Tag: waiting

A word about waiting

Approximately 98.27% of the non-writing side of publishing is waiting. Just waiting. Interspersed, of course, with oh-crap-another-rejection, or holy-crackerjacks-an-acceptance!

Depending on how many stories you have out, the rate of either of those things can be anything from multiple times a day to once a month (or longer). If you’re me, and you write long short stories, and you haven’t written any new ones in a few months because you’ve been working on a novel and haven’t had much time, then…well, it’s slow.

Five stories out at the moment. The oldest submission just rounded the six month mark, the newest is closing on one month. It’s a little like hanging out by a campfire in the dark. Everyone said they’d be back soon, but it’s starting to feel like maybe they…forgot? Maybe they decided not to come back? Or maybe they’re just out of sight in the dark, taking notes on how you react as part of their paper on paranoia-inducing activities.

More than that, it’s just a touch boring. I’ve no real problem with waiting, as long as I know the story, or the response, wasn’t eaten by the email goblins. Which is why I love the little updates some markets send out. It’s great to hear something has cleared the slushpile, or is waiting on an editorial meeting, even if it comes with an “expect another four months wait” rider. It’s just the sound of a voice in the dark saying “Hey, we’re still coming, keep the campfire burning.”

The waiting

The moon is beautiful tonight.

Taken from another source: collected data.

{"formula": "single Mo adatom on the Co_0.75Au_0.25 top layer of Co(0001)", "xc": "RPBE", "remark": "not checked against measurements; functionals disagree on its spin; the added element's arrangement is assumed", "lowest-barrier direction's hop activation energy [eV]": 0.934, "Ea for exchange with a surface atom [eV]": 1.105}
{"formula": "In-Ga-Zn oxide (amorphous, 2:2:1 metal atomic ratio)", "case": "O atom (bonded to 2 In and 1 Zn; 3.73 Å from the defect) at interstitial H (charge -1; as a hydroxyl; nearest metals Ga at 2.3 Å, Ga at 2.8 Å, In at 2.9 Å, Zn at 2.9 Å and In at 3.3 Å)", "xc": "HSE06 on r2SCAN geometries", "remark": "such values missed their lab check; a learned potential made the glass; metals trap two of the electrons, and in HSE06 such forms are almost never as stable as charge +1; includes a lasting rearrangement of the glass", "oxygen-17 quadrupolar coupling C_Q [MHz]": 5.50}
{"formula": "one Ru atom on suspended single-layer 1T-HfSe2 with a closest-spaced pair of V_Se, one per face", "xc": "RPBE on r2SCAN+rVV10 geometries", "remark": "not checked against measurements; the empty opening is metastable; leaving the opening costs more", "penetration barrier through the sheet from the landing site [eV]": 1.24}
{"formula": "TiN(100) (clean surface)", "case": "reaction [C2H3O2]* + TiCl4 → Cl* + [C2H3O2]TiCl3* at a full inhibitor layer of acetic acid (bound by AcOH → C2H3O2* + ½ H2; 5.6 per nm²), A = 1.78 nm², P = 10 Pa", "xc": "transition-state theory on r2SCAN+rVV10", "remark": "not checked against measurements; an unconfirmed saddle; with estimated vibrations", "lg(k_rev/s⁻¹), T = 250 °C": 11.4}
{"formula": "gaseous AlMe2(SMe)", "case": "name: (methanethiolato)dimethylaluminium", "xc": "ωB97M-V without VV10//ωB97X-D3(BJ)", "remark": "not checked against measurements", "mean static electronic polarisability [Å3]": 13.0}
{"formula": "t-HfO2 (P42/nmc)", "case": "+2% biaxial strain relative to the polar phase's (101) plane, lowest-energy orientation for this phase", "xc": "r2SCAN+rVV10", "remark": "the tetragonal cell is distorted, and is tetragonal only on average", "volume per cation [Å3]": 33.37, "average biaxial film stress σf (compressive negative) [GPa]": 1.0}
{"formula": "amorphous In-Ga-Zn oxide (In:Ga:Zn = 5:1:3)", "case": "O atom (neighbours Zn at 1.92 Å (which has 4 O), In at 2.04 Å (6 O), In at 2.06 Å (6 O)), defect-free, quenched sample 4, 1 eV broadening, energy scale calibrated to ZnO's measured peak", "xc": "LAK with a full core hole on r2SCAN geometries", "remark": "such values missed their lab check; a learned potential made the glass", "leading-edge position of the O K-edge XAS at σ_abs = 0.25 Mb [eV]": 531.40, "O K-edge XAS intensity-weighted average energy (IWAE, 528–548 eV) [eV]": 538.46, "X-ray absorption peak energy Ep (O K edge, 1st of 4 peaks) [eV]": 533.1, "O K-edge absorption peak energy (2nd of 4 peaks) [eV]": 535.8, "position of the 3rd of 4 oxygen K-edge X-ray absorption peaks [eV]": 537.3, "O K-edge XANES peak energy (peak 4 of 4) [eV]": 547.2}
{"formula": "HF2⁻ attack on a Si(GeH3)2F-GeH3 cluster representing SiGe with Si–Ge bond rupture in aqueous medium", "case": "associative pathway, 3 additional explicit waters, etchant concentration 1 mol/L", "xc": "PBE0-D3(BJ)/SMD//B3LYP-D4", "remark": "this method missed its lab check; rough, as its top isn't a saddle; ωB97M-V's barriers for Ge and SiGe are far above those from measured etch rates", "effective activation Gibbs energy at 25 °C (maximum rise above the lowest preceding minimum, reactants included) [kJ/mol]": 75.5, "log10 of the reaction rate per bond in 1/s from the Eyring equation at 25 °C with 1 M etchant": -0.4}
{"formula": "gas-phase dissociation CH2C≡CH → CHCCH + H", "case": "parent molecule: propargyl radical", "xc": "ωB97M-V//ωB97X-D3(BJ)", "remark": "not checked against measurements", "bond strength (BDE, 0 K) [eV]": 4.07}
{"formula": "the gas-phase reaction AlCl2(NEt2) → AlCl2(NHEt) + C2H4", "xc": "r2SCAN-D4//PBE0-D3(BJ)", "remark": "not checked against measurements", "reaction enthalpy ΔHr at T = 298 K [kJ/mol]": 75.9}
{"formula": "silicon (001)-2x1 passivated with chlorine except at the sites involved", "case": "reaction BCl3(g) → BCl2* + Cl* (dissociative adsorption) at the two atoms of one dimer (bare Si and bare Si), slab area 2.36 nm² per cell", "xc": "r2SCAN+rVV10", "remark": "so low a frequency is only rough", "TS imaginary frequency (lower bound) [cm⁻¹]": 123}
{"formula": "a-InGaZnO4 model prepared by cooling at 3 K/ps", "case": "O atom (bonded to 1 In, 1 Ga and 1 Zn; 3.11 Å from the defect) at interstitial H (charge -1; as H on metal; nearest metals Zn at 1.6 Å, Zn at 1.7 Å, Ga at 2.7 Å, In at 2.9 Å and In at 3.3 Å)", "xc": "r²SCAN", "remark": "not checked against measurements; a learned potential made the glass; usually not the lowest form at this charge; without the cell's charged background, about 0.2 eV higher per unit of positive charge; with the core hole its sign may differ", "initial-state O 1s core-level binding energy shift relative to the O average in the defect-free film [eV]": -0.67, "ΔEB(O 1s, initial state) with respect to the same site in the defect-free cell [eV]": -0.14}
{"formula": "gas-phase electron-impact dissociative ionization e + Si2Br6 → SiBr3⁺ + SiBr3 + 2e", "case": "parent molecule: hexabromodisilane", "xc": "PBE0-D3(BJ)//ωB97X-D3(BJ)", "remark": "not checked against measurements", "minimum energy thermochemically required for the reaction at 0 K [eV]": 10.72}
{"formula": "decomposition of Ir(CH2CCH2)* to Ir* + CH2CCH2* over silicon-terminated IrSi(011) (indexed with b < a < c)", "xc": "optB88-vdW//rev-vdW-DF2", "remark": "this method puts whole depositions too far uphill", "ΔEr (each adsorbed species calculated separately) [eV]": 0.61}
{"formula": "β-Si3N4", "sg": "P6_3/m", "case": "Al_Si–C_Si, charge 0, spin 1/2, about C1 symmetry, nucleus: N with 2 Si at 1.71 Å and 1 Al at 1.84 Å, 2.71 Å from the atom with the most spin", "xc": "HSE", "¹⁴N isotropic hyperfine coupling constant [MHz]": 11.9, "¹⁴N dipolar HFCC A_dip (A∥ = A_iso + 2A_dip) [MHz]": 6.85, "¹⁴N quadrupole coupling constant e²qQ/h [MHz]": 0.97, "quadrupole asymmetry parameter": 0.84, "atomic spin population (Voronoi partitioning) [electrons]": 0.123, "net s-electron spin within the atom's projector augmented-wave sphere [electrons]": 0.006}
{"formula": "GaN", "case": "Pt_Ga, charge 0, spin 3/2, about C3v symmetry, nucleus: Ga with 4 N at 1.94 to 1.95 Å, 6.38 Å from the atom with the most spin, mean of 6 alike", "xc": "PBEsol on HSE06 geometries", "⁶⁹Ga quadrupolar coupling constant CQ [MHz]": 2.52, "atomic spin population (Voronoi partitioning) [electrons]": 0.002}
{"formula": "the gas-phase addition WOF4 + SiH4 → W(SiH3)(OH)F4", "xc": "transition-state theory with Eckart tunneling on CCSD(T)//ωB97X-D3(BJ)", "remark": "not checked against measurements; may be far slower at low pressure; its basis overbinds saddles with such heavy atoms, so the barrier is probably too low", "log10 rate constant (cm3 molecule-1 s-1, 100 °C, high-P limit)": -43.0, "log10 rate constant (cm3 molecule-1 s-1, 200 °C, high-P limit)": -36.7, "log10 rate constant (cm3 molecule-1 s-1, 300 °C, high-P limit)": -32.5, "log10 rate constant (cm3 molecule-1 s-1, 400 °C, high-P limit)": -29.5}
{"formula": "reaction Co(acac)3* + H* → Co(acac)2* + Hacac* on Al/Co-terminated CoAl(110)", "case": "Hacac: acetylacetone (enol), acac: acetylacetonate", "xc": "RPBE//rev-vdW-DF2", "remark": "a lower minimum lies just before the saddle; DFT didn't follow the whole path", "ETS − EIS, with the reactants adsorbed separately as the initial state [eV]": 1.33}
{"formula": "amorphous SiO2 slab bearing 4.1 OH per square nanometer of surface", "case": "band of the rock of CH3 bonded to N (the 2nd highest in wavenumber of 3 such; 3 modes per cell) at the reacting site before the step O-H* + O-Hf(C5H5)(NMe2)2* → (O)2Hf(C5H5)(NMe2)* + HNMe2 (earlier: HfCp(NMe2)3 binds at O-H and loses NMe2 as HNMe2), supercell cross-section 1.5 nm²", "xc": "rev-vdW-DF2", "remark": "such values missed their lab check in r2SCAN+rVV10; one small patch, and a learned potential made the glass", "intensity-weighted centroid of the harmonic frequencies [cm⁻¹]": 1132}
{"formula": "the reaction CH2C(O)CHC(CH2)O* → CH2C(O)CHC(CH)O* + H* on Rh(211)", "xc": "r2SCAN+rVV10//rev-vdW-DF2", "remark": "the same calculation in rev-vdW-DF2 missed its lab check; the slab's lower magnetic state isn't used", "reaction barrier measured from the adsorbed reactant [eV]": 0.55}
{"formula": "(benzene)(1,3-cyclohexadiene)ruthenium adsorbed on bare RuAl(110)", "case": "associative (non-dissociative) adsorption at 1.00 nm⁻²", "xc": "r2SCAN+rVV10", "remark": "partly dissociated, with a bond stretched by over 18%; at best metastable, as a reacted form is lower in r2SCAN+rVV10", "d_min(C_ads-Ru_surf) [Å]": 2.22, "d_min(C_ads-Al_surf) [Å]": 2.31, "d_min(Ru_ads-Al_surf) [Å]": 2.36, "d_min(H_ads-Ru_surf) [Å]": 1.82, "largest Ru-C bond length change upon adsorption [Å]": 1.662, "largest C-H bond length change upon adsorption [Å]": 0.102}
{"formula": "F⁻-assisted hydrolysis of the Si–N bond in the silicon nitride cluster model Si(NHSiH3)2F-NHSiH3 in aqueous solution", "case": "associative pathway, 3 additional explicit waters, etchant concentration 1 mol/L", "xc": "r2SCAN-D4/SMD//B3LYP-D4", "remark": "this method missed its lab check", "G(reactant complex) − G(separated reactants) at 25 °C [kJ/mol]": 18.3, "Gibbs free energy of the first transition state (Si-O bond formation and H transfer) relative to the separated reactants at 25 °C [kJ/mol]": 55.6, "free energy of intermediate 1 (adduct) at 25 °C with respect to the separated reactants [kJ/mol]": 32.4, "free energy of the second transition state (2 hydrogen transfers) with respect to the isolated reactants at 25 °C [kJ/mol]": 41.2, "G_rel of intermediate 2 (adduct, 25 °C, reference: reactants at infinite separation) [kJ/mol]": 11.4, "relative free energy of the product complex (PC) at 25 °C, with the sum of the isolated reactants set to zero [kJ/mol]": -16.8}
{"formula": "amorphous Ta2O5 surface bearing 4.7 OH groups per nm²", "case": "full inhibitor layer of bis(dimethylamino)dimethylsilane (bound by SiMe2(NMe2)2 + H* → SiC4H12N* + C2H7N), inhibitor coverage 3.1 nm⁻² (molecules), 1.27 nm² cell", "xc": "ωB97M-V//r2SCAN+rVV10", "remark": "r2SCAN+rVV10 missed its lab check on layers' densities and losses; one patch of a glass that a learned potential made; the slab has a lower form", "total reaction energy of the layer divided by its number of molecules [eV]": -1.32, "reaction energy for re-adsorption of the most weakly bound molecule [eV]": -1.07}
{"formula": "short-circuited metal-insulator-metal stack (metal: Pt(111), insulator: wurtzite Al0.67Sc0.33N(0001))", "case": "8 cation planes thick, ordered alloy with zigzag chains of the rarer cation, fcc Pt strained to fit the film, abrupt single-domain model, with 1/3 N removed for each outermost cation at its top interface, polarized away from the top interface, planes counted from the interface that the polarization points away from", "xc": "r2SCAN+rVV10", "remark": "not checked against measurements", "mean Bader charge per cation in cation plane 7 [e]": 2.23, "mean Bader charge per cation in cation plane 8 [e]": 2.18}
{"formula": "reaction CH* → C* + H* on Si-terminated tetragonal MoSi2(112)", "xc": "RPBE//rev-vdW-DF2", "remark": "not checked against measurements; the surface itself rearranges", "ΔEr (each adsorbed species calculated separately) [eV]": 0.94}
{"formula": "gas-phase ligand exchange WH2Cp2 + Al(CH3)3 → WH(CH3)Cp2 + AlH(CH3)2", "xc": "ωB97X-D3(BJ)", "entropy of reaction at 298 K and 1 bar [J/(mol K)]": -0.5, "vibrational zero-point term in ΔrH [kJ/mol]": 1.3}
{"formula": "N_O in amorphous In-Ga oxide (In:Ga = 1:5)", "case": "O site, first coordination shell in the undefected structure: 3 Ga at 1.85, 1.90, 1.91 Å", "xc": "r²SCAN", "remark": "a learned potential made the glass; not checked against measurements, and a related check on crystals missed; one site in one model", "energy of the oxygen vacancy filling reaction with half a molecule of N2 (defect charge 0 unfilled and -1 filled, Fermi level at the conduction band minimum, negative if favoured) [eV]": -1.69, "energy of the oxygen vacancy filling reaction with half a molecule of N2 (defect charge +2 unfilled and -1 filled, Fermi level at the conduction band minimum, negative if favoured) [eV]": -1.75}
{"formula": "the gas-phase dissociative ionization e⁻ + SiH2MeCl → SiH2Cl⁺ + CH3 + 2 e⁻", "xc": "B2GP-PLYP-D3(BJ)//ωB97X-D3(BJ)", "remark": "not checked against measurements", "minimum energy thermochemically required for the reaction at 0 K [eV]": 11.62}
{"formula": "gaseous TiO(OH)2⁺", "case": "doublet, cation of: dihydroxooxotitanium", "xc": "ωB97X-D3(BJ)", "center-to-ligand d_min(Ti–O) [Å]": 1.720, "longest centre–ligand distance r_max(Ti–O) [Å]": 1.781, "smallest O–Ti–O bond angle [deg]": 109, "maximum O–Ti–O valence angle [deg]": 123}
{"formula": "reaction Mo(N(CH3)2)4* → Mo(CH3NCH2)(N(CH3)2)3* + H* on Mo/N-terminated β-Mo2N(001)", "xc": "optB88-vdW//rev-vdW-DF2", "remark": "this method puts whole depositions too far uphill", "ΔEr (each adsorbed species calculated separately) [eV]": -0.44}
{"formula": "In-Ga-Zn oxide (amorphous, 1:1:2 metal atomic ratio)", "case": "O atom (neighbours Ga at 1.95 Å (which has 4 O), Zn at 2.05 Å (4 O), Ga at 2.14 Å (3 O), Ga at 2.19 Å (5 O); 2.92 Å from the defect) at an O vacancy (charge 0; the missing O was bonded to 2 Ga and 1 Zn; nearest metals Ga at 1.5 Å, Ga at 1.8 Å, Ga at 3.2 Å, Zn at 3.3 Å and Zn at 3.4 Å)", "xc": "LAK ΔSCF on r2SCAN geometries", "remark": "not checked against measurements; a learned potential made the glass; includes a lasting rearrangement of the glass", "O 1s core-level binding energy shift relative to the O average in the defect-free film [eV]": 0.78}
{"formula": "hexagonal SiC", "sg": "P6_3mc", "case": "shear displacement of 1/3[-1100] across the (0001) slip plane, 4H polytype, glide set, n = 10×10²⁰ cm⁻³ (free electrons)", "xc": "LDA on r2SCAN geometries", "remark": "not checked against measurements", "γus (normal relaxation only) [mJ/m²]": 3031, "generalised stacking fault energy at complete slip, with relaxation restricted to the normal direction [mJ/m²]": -32.8}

It hangs just beyond the trees in the backyard, and I can watch it through the windows by my desk. Around the full moon everything changes here. The cats run back and forth through the house late at night, and the children sleep fitfully, and I…well, I dream of puppies.

But that’s another story entirely.

I’ve had two days now of no writing. It shows. I’m unable to relax when I don’t write. I pace, mentally, if not physically. My mind is with my characters, and I make them pace as well. We all languish, trapped in the equivalent of a break room in my head, a space with dingy walls, smelling of stale smoke and sweat, everyone sniping at one another.

There’s also this thing about writing novels, about the way they build and build until suddenly they have incredible forward momentum. To pause in the midst feels a bit like asking an avalanche to wait politely while you finish cooking dinner. Only in this case, you’re the only one disturbed by the avalanche. No one else understands why you’re jumpy and upset.

It will wait. It must wait. Tonight the moonlight will reflect off the snow and light the bedroom, and the cats will yowl and tussle, and the kids will talk in their sleep, and I will dream, not of puppies, but of a rocky coast and the cold ocean water and a girl swimming out into the dark.

Patience

Some stories tell themselves. “Ash and Dust” did. The most agonizing part of that whole experience was deciding where it should start. (I still like the original beginning, and I hope I have use for it some day, but it wasn’t right for that particular story.)

“Ash and Dust” probably came easily because I already knew Jaz and Bren. They’d been stuck in my rock tumbler of a brain for long enough, so when it came time to write, they were polished and ready to go. When a story goes that smoothly, it’s easy to assume all sorts of things. It’s easy, for example, to assume that stories that take more work are somehow lesser.

But the stories that get carried around for years before being told are going to be different then ones that haven’t had tincture of time. “Rainpocalypse” (it really does have a better name, I promise) took a handful of starts and one dead end before I understood where I needed it to go. Or rather, it took me that much writing before I understood the character at the heart of the story, and where she would go. Sometimes it works that way.

Sometimes, though, I catch a story too early. I have one I started in January. It’s set on a similar desolate Earth to “Ash and Dust,” and it’s a continuation of the question of who society leaves behind. Two sisters, a carpenter and a painter, and bicycles, and emptiness, and I thought I had it figured out. And then, when I was halfway through, something else popped into my head. One word, but it completely changed the path of the story.

I could have pushed forward on it, and if I hadn’t been working on Wren, I might have. I think that would have been a mistake. Instead, I’m letting it tumble for a while. At some point the unnecessary pieces will wear away. Then it will be time to tell it.